News
Saturday, April 9, 2016

Life at sanctuary great for chimpanzee Bico

Three years ago he was living in a tiny cage at a private zoo in the mountains outside of Beirut. Today rescued chimpanzee Bico is doing great at the Parana sanctuary in Brazil.

This was Bico's previous life was miserable. Years spent completely alone. A three meter by three meter barren metal cage. A very social and intelligent animal had nothing of what he needed.

Once we found out about Bico the zoo owner finally agreed to give him up so he can have a better life. It takes months to make all of the arrangements to send endangered animals, and we would visit Bico as often as possible to give him food, blankets, and some company.

Three years ago, when he first arrived, Dr. Sandra Haluche, the sanctuaries veterinarian, said "It was visible in his eyes the fascination for the grass, the toys, the birds, the freedom! It was like he was finding life at that moment!"

Now Dr. Haluche says Bico is the most handsome looking chimpanzee at the sanctuary, loves foraging and running, and is very well and happy.
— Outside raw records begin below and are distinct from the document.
Calculated results with some random noise added

formula, symmetry, system, functional, remark, result
zinc-blende ZnS, -, "diffusing Co interstitials carrying total charge +1, unpaired electrons: 2", approximate HSE06, -, rate-limiting migration barrier (in all three dimensions) 0.55 eV
BN, F-43m, "Zr migration by the vacancy mechanism, zinc-blende, on B's site, paired with a vacancy of B, charge -2", approximate r2SCAN, -, hopping barrier for long-range diffusion (in all three dimensions) 5.07 eV
InGaAs2, P-4m2, "Cr interstitial, q = +1, ordered zinc-blende, unpaired electrons: 5", approximate r2SCAN, -, migration enthalpy (within the (0 0 1) plane) 1.1 eV
Au, Fm-3m, "interstitial F atoms, fcc", approximate r2SCAN, -, migration barrier (in all three dimensions) 0.68 eV
TiO2, P42/mnm, "Cl on interstitial sites carrying total charge -1, rutile", approximate HSE06, "r2SCAN's barrier changed by +0.42 eV from the smaller supercell to the larger, so it may not be converged in the cell's size; In r2SCAN another form that isn't compact lies up to 0.5 eV below the one that the barrier counts from", hopping barrier for long-range diffusion (in all three dimensions) 1.79 eV
YF3, Pnma, "0 state of the He interstitial, orthorhombic", approximate r2SCAN, -, migration energy (along [0 1 0]) 0.85 eV
W, Im-3m, "Au hopping via vacancies, bcc, on W's site, paired with a vacancy of W", approximate r2SCAN, -, hopping barrier for long-range diffusion (in all three dimensions) 1.88 eV
θ-Al2O3, -, "interstitial Mo in charge state +2, unpaired electrons: 2", approximate HSE06, -, migration barrier (along [0 1 0]) 0.99 eV
zinc-blende InP, -, "C atom at an interstitial site in charge state 0, unpaired electrons: 2", approximate HSE06, "If the spin changes on the way, to 0 unpaired electrons, the barrier in r2SCAN could be as low as 1.05 eV; If the spin changes on the way, to 0 unpaired electrons, the barrier in HSE06 could be as low as 1.12 eV", migration barrier (in all three dimensions) 1.62 eV
GaAs, F-43m, "-2 state of the Zr_Ga–V_Ga complex, zinc-blende", approximate r2SCAN, -, long-range migration barrier (in all three dimensions) 2.2 eV
La2O3, P-3m1, "interstitially diffusing Sb [-1], hexagonal", approximate HSE06, -, migration barrier (within the (0 0 1) plane) 0 eV
HfSiO4, I41/amd, "vacancy-mediated S diffusion, zircon-type, on O's site, paired with a vacancy of O, charge +2", approximate r2SCAN, -, rate-limiting migration barrier (in all three dimensions) 2.63 eV
zinc-blende AlAs, -, "substitutional Sn on the Al sublattice diffusing with a Al vacancy, q = -2", approximate r2SCAN, -, migration barrier (in all three dimensions) 2.06 eV
YOF, R-3m, "Au interstitial with charge -1, rhombohedral", approximate r2SCAN, "In r2SCAN a form with the displaced host atom further from the guest, or the host further rearranged, lies up to 0.4 eV below the lowest compact form", diffusion barrier (within the (0 0 1) plane) 0.54 eV
LiTaO3, R3c, "Au migration by the interstitial mechanism, rhombohedral, charge +1", approximate r2SCAN, The r2SCAN search in 80 sites also met a path whose top is at only about 1.3 eV, rate-limiting migration barrier (within the (0 0 1) plane) 1.47 eV
LaAlO3, R-3c, "migration of interstitial Br, rhombohedral, charge +1", approximate r2SCAN, -, hopping barrier for long-range diffusion (in all three dimensions) 1.32 eV
"zircon, ZrSiO4", -, diffusing Au interstitials with charge -1, approximate r2SCAN, -, diffusion barrier (along [0 0 1]) 0.56 eV
bcc Mo, -, Zn_Mo–V_Mo pair, approximate r2SCAN, -, migration barrier (in all three dimensions) 1.93 eV
ZnTe, F-43m, "interstitial In diffusion, zinc-blende, charge +1", approximate HSE06, "The lowest form's or the saddle's largest moves, in the smaller cell and then in HSE06, add up to over 0.8 Å, so HSE06's value is less sure", migration barrier (in all three dimensions) 1.12 eV
BAs, -, "interstitial Si atom with charge 0, zinc-blende", approximate HSE06, -, hopping barrier for long-range diffusion (in all three dimensions) 2.2 eV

He even made the cover of Stolen Apes, the first report to analyze the scale and scope of the illegal trade and highlights the growing links to sophisticated trans-boundary crime networks.

Bico, like so many other chimpanzees, are trafficked from Africa when only babies. They end up in unregulated zoos, locked in backyard cages, used for entertainment, and often are resold many times. For every chimpanzee that survives this ordeal, far more have died along the way.

The report estimates that a minimum of 22,218 great apes have been lost from the wild since 2005 – either sold, killed during the hunt, or dying in captivity – with chimpanzees comprising 64 per cent of that number.